* _Assignment_
According to the passage on Section 13703, which UPS service is the subject of the appeal?

━━━━━ Supplied passage ━━━━━

Section 13703 provides that a motor carrier "may enter into an agreement with one or more [other] carriers to establish . . . joint rates," and that such agreements "may be made and carried out . . . and the antitrust laws . . . do not apply to parties or other persons with respect to making or carrying out the agreement." 49 U.S.C. § 13703(a)(1), (6). Subsection (f) requires that "[a] motor carrier . . . whose . . . rates [or] classifications . . . are determined or governed by publications established under agreements approved under this section must participate in the determining or governing publication for such provisions to apply." 49 U.S.C. § 13703(f) (emphasis added). In other words, § 13703 provides an exception from antitrust liability to carriers for collective rate and classification setting, provided they meet certain conditions. The subject of this appeal is UPS's "Hundredweight Service," which Fulfillment alleges runs afoul of § 13703(f).

━━━━━ Stored data ━━━━━

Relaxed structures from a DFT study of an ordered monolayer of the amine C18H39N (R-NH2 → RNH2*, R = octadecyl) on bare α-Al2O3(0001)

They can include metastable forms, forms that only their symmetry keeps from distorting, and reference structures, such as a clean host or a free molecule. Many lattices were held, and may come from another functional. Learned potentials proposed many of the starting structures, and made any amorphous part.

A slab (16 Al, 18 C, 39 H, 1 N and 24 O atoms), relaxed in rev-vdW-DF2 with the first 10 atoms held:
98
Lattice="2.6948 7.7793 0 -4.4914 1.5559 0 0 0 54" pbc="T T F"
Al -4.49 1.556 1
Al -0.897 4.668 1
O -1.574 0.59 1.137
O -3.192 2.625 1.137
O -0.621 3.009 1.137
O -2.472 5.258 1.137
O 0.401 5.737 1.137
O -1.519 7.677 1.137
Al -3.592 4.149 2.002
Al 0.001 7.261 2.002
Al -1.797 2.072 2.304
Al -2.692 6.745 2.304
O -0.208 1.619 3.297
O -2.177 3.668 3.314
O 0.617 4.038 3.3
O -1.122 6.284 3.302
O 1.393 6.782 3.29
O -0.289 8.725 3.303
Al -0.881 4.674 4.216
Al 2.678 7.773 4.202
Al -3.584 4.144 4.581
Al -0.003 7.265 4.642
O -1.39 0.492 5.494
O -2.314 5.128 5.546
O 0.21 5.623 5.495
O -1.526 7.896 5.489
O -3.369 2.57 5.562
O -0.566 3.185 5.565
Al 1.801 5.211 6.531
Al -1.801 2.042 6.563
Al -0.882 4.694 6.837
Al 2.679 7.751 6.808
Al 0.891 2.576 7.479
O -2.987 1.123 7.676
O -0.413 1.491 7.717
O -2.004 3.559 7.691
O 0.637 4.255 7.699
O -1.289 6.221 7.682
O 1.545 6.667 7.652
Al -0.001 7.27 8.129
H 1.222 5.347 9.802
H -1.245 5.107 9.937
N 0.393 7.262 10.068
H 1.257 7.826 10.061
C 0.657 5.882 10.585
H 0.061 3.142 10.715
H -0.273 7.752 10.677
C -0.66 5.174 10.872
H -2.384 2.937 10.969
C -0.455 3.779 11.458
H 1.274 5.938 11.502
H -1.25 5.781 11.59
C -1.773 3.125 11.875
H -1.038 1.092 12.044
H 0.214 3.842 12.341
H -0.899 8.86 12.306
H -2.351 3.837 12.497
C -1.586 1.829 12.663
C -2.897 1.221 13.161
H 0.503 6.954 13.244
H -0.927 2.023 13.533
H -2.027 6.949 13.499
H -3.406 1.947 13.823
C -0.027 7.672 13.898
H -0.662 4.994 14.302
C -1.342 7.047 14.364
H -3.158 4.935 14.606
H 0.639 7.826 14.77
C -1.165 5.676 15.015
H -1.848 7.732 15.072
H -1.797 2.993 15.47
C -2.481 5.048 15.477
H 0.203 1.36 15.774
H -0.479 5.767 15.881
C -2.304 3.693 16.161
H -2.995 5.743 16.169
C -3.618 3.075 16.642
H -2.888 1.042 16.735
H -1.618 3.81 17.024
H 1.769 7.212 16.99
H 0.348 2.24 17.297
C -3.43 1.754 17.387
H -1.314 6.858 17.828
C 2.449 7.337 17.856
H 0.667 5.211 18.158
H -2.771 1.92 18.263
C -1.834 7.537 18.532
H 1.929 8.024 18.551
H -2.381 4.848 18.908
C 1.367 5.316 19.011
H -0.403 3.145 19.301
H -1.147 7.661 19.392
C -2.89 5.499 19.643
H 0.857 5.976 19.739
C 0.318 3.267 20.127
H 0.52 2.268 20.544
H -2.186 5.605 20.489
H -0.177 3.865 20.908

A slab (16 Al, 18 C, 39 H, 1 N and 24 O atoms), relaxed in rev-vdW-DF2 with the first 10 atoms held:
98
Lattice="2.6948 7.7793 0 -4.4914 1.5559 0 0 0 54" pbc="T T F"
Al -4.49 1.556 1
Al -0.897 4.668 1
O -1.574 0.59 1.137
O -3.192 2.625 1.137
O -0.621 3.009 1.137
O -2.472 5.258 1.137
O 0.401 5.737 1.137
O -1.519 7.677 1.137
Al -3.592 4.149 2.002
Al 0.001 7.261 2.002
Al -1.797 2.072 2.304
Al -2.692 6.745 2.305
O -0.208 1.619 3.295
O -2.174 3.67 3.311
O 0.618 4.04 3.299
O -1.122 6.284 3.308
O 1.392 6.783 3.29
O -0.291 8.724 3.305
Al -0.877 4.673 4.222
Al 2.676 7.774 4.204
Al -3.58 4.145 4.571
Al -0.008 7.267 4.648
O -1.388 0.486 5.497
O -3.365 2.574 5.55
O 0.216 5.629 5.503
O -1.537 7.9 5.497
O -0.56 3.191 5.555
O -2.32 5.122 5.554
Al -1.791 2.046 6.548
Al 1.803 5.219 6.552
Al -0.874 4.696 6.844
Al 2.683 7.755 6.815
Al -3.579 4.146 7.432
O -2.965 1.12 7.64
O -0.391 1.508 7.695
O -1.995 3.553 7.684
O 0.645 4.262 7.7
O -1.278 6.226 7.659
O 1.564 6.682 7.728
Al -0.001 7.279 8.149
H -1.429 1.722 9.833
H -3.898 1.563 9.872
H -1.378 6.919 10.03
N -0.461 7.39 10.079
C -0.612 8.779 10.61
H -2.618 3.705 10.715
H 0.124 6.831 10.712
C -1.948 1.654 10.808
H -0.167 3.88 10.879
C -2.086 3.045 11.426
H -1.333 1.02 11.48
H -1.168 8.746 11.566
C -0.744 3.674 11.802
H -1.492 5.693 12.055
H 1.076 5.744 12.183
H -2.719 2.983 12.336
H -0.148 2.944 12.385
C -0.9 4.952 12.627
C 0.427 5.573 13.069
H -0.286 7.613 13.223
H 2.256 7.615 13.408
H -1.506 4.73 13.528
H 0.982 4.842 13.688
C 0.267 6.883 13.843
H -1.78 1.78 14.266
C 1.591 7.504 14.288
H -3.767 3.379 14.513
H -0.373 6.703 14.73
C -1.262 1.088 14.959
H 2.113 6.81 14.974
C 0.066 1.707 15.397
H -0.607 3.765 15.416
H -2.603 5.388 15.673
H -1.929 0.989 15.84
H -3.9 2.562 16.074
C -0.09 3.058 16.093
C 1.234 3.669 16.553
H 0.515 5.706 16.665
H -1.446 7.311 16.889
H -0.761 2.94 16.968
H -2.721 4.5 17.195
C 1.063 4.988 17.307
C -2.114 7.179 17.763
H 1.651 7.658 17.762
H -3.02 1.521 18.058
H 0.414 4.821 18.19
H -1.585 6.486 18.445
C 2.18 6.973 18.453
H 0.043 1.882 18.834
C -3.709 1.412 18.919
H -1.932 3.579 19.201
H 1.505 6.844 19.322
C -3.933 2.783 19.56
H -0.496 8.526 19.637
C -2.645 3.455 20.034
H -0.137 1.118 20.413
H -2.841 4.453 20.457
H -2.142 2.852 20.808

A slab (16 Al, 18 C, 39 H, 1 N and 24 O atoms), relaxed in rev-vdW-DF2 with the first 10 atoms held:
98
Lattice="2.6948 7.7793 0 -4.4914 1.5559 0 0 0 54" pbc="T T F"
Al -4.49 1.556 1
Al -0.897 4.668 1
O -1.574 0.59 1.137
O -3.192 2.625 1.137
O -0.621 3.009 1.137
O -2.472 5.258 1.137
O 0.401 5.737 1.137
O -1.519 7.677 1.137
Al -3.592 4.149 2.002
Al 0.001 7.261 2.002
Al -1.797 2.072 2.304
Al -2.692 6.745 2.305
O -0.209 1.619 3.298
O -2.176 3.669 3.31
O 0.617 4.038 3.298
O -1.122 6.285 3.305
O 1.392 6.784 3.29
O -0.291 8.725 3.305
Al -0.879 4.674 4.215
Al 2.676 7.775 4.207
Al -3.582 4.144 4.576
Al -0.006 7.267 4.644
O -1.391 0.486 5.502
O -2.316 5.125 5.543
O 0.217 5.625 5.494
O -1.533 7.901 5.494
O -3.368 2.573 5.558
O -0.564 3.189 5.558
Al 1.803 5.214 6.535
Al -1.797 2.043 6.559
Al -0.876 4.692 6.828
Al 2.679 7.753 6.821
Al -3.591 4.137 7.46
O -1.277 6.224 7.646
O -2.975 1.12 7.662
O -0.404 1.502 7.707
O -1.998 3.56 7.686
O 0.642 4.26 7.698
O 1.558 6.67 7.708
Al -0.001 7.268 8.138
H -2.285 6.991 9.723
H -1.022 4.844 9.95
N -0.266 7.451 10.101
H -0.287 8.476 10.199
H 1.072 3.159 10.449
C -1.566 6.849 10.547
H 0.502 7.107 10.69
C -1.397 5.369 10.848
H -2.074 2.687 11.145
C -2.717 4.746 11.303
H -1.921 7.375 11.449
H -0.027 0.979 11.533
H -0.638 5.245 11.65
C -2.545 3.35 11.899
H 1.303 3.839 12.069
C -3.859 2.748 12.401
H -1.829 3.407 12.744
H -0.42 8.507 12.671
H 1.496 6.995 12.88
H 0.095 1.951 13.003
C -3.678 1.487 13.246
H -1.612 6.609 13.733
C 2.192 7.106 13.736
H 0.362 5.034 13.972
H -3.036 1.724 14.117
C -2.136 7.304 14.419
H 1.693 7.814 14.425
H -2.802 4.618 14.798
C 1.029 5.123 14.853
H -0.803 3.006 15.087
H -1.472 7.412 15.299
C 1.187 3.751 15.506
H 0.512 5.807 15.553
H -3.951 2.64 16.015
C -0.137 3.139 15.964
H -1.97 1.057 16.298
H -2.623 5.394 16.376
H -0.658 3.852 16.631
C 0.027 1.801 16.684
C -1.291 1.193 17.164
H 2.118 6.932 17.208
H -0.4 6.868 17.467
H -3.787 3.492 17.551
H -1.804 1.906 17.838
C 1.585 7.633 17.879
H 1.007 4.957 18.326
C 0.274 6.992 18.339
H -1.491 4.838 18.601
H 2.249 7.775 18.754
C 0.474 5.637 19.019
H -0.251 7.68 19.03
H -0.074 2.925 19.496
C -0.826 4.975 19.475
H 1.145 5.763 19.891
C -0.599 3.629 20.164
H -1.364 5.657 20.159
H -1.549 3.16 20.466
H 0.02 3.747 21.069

━━━━━

* _Written solution_
UPS's "Hundredweight Service."